1. I don't believe this claim about semisimplicity being a (Zariski) open condition, but a closely related statement is true and suffices here: having distinct eigenvalues is an open condition, because its complement is cut out by the discriminant of the characteristic polynomial. So we can work instead with the open subset of matrices with distinct eigenvalues.

2. Yes. It suffices to show that $\mathbb{R}^n$ is (Zariski) dense in $\mathbb{C}^n$, or equivalently that any polynomial $p \in \mathbb{C}[x_1, \dots x_n]$ vanishing on $\mathbb{R}^n$ vanishes identically. Here is sort of a fun way to do it: if $p(\mathbb{R}^n) = 0$ then it follows that the same is true for all partial derivatives $\frac{\partial p}{\partial x_i}$. We can repeatedly take partial derivatives until only a constant is left (given by the leading term with respect to lexicographic order, say), but this constant must be zero, from which it follows that $p$ can't have any nonzero terms, so $p = 0$ identically.

However, stronger statements are true: for example it's also true that $\mathbb{Z}^n$ is Zariski dense in $\mathbb{C}^n$, and the above argument is unavailable although I guess one could make a similar argument using finite differences. More generally it's true that if $S_1, \dots S_n$ are any collection of infinite subsets of $\mathbb{C}$ then $\prod_{i=1}^n S_i$ is Zariski dense in $\mathbb{C}^n$, which can be proven by induction on $n$ or using the combinatorial Nullstellensatz.

Answer 2

For the record, here is an arguably simpler argument showing that $\mathfrak g_0$ contains at least one ad-semisimple element $\neq 0$.

Given $X \in \mathfrak g_0$, let $\lambda_1, \lambda_2, \lambda_3$ be the (possibly complex, possibly repeated) roots of the characteristic polynomial of $ad_{\mathfrak{g}_0}(X)$. Since the trace of this operator is $0$, $\sum \lambda_i=0$, and since $[X,X]=0$, w.l.o.g. $\lambda_1=0$, i.e. $\lambda_2 = -\lambda_3$. This means that for each $X$, either all $\lambda_i=0$ (which means $X$ is ad-nilpotent), or the $\lambda_i$ are mutually distinct, i.e. $X$ is ad-semisimple.
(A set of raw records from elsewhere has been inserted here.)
Crystal & Space group & System & Method & Remark & Result \\
\hline
Ge2CdO2I2 & C2/m & - & DFT-HSE06 & - & computed E$_g$ (direct) 2.900 eV \\
tetragonal TaCoAl$_5$ intermetallic & P4/mmm, tetragonal & - & DFT-PBEsol & - & DOS near E$_F$ (about ±0.2 eV) 0.488 states/eV per atom \\
trigonal Al$_2$MoO$_6$ (aluminum molybdenum oxide) & P$\bar{3}$1m, trigonal & - & DFT-r2SCAN & - & electron effective mass m* 1.95 mₑ \\
rhombohedral Mn$_2$V$_3$GaS$_8$ (manganese vanadium gallium sulfide) & R$\bar{3}$m, rhombohedral & - & MACE-MPA-0 (machine-learned potential) & not the ground state; without LO-TO splitting & highest optical phonon frequency at Γ 330 1/cm \\
tetragonal Al$_3$As$_5$B$_2$ & I$\bar{4}$m2, tetragonal & - & DFT-HSE06 & - & computed E$_g$ (direct) 1.273 eV; harmonic average of the effective mass of holes over crystal directions 0.284 mₑ \\
tetragonal YHfZr$_6$Cu$_4$ intermetallic & I4mm, tetragonal & - & MACE-MPA-0 (machine-learned potential) & - & formation enthalpy -0.11 eV/atom \\
K2CdSiS4 & I-42m & - & DFT-PBEsol & - & formation enthalpy -0.87 eV/atom \\
hexagonal V$_2$In$_2$C (vanadium indium carbide) & P6$_3$/mmc, hexagonal & - & PET-OMat-S (machine-learned potential) & - & compression modulus 109 GPa \\
hexagonal Zr$_2$MoC$_2$ (zirconium molybdenum carbide) & P$\bar{6}$m2, hexagonal & - & DFT-HSE06 & doubtful: it includes the strain energy of another functional's geometry & formation enthalpy -0.55 eV/atom \\
cubic As$_4$C$_2$Ge & Pn$\bar{3}$m, cubic & - & LAK & - & DOS near E$_F$ (about ±0.4 eV) 0.829 states/eV per atom \\
tetragonal HfNbZn$_6$ intermetallic & P4/mmm, tetragonal & - & DFT (LDA) & - & DOS near E$_F$ (about ±0.2 eV) 0.503 states/eV per atom \\
tetragonal FeAu$_8$ intermetallic & I4/mmm, tetragonal & - & DFT-PBEsol & - & DOS near E$_F$ (about ±0.2 eV) 0.701 states/eV per atom; spin polarisation of the electronic states near the Fermi level -61.15 %; largest local spin magnetic moment μ$_{spin}$ 3.080 Bohr magnetons \\
Na4ZnAs2 & R-3m & - & DFT-r2SCAN & - & V/N 26.6 Å3/atom \\
monoclinic Ca$_6$LiN$_3$Na$_2$Te$_3$ & C2/m, monoclinic & - & PET-OMat-S (machine-learned potential) & - & compression modulus 50 GPa \\
orthorhombic Al$_2$MoO$_8$Sb & Cmmm, orthorhombic & - & DFT-r2SCAN & not the ground state & V/N 10.1 Å3/atom \\
Ti3Pd2PtIn3 & P-62m & - & DFT-HSE06 & - & computed band gap E$_g$ 0.00 eV \\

But now: If all $X \in \mathfrak g_0$ were ad-nilpotent, then by Engel's Theorem $\mathfrak g_0$ would be a nilpotent Lie algebra, a fortiori so would be $\mathfrak g_0 \otimes \mathbb C \simeq \mathfrak{sl}_2(\mathbb C)$, which it is not. QED.

Admittedly this argument is tailor-made to the case at hand, as it uses the relative smallness of the number $3$; in higher dimensions, we cannot make such strong statements about the $\lambda$'s, and many elements are neither ad-nilpotent nor ad-semisimple, in that their adjoint operators can contain proper Jordan blocks for non-zero eigenvalues.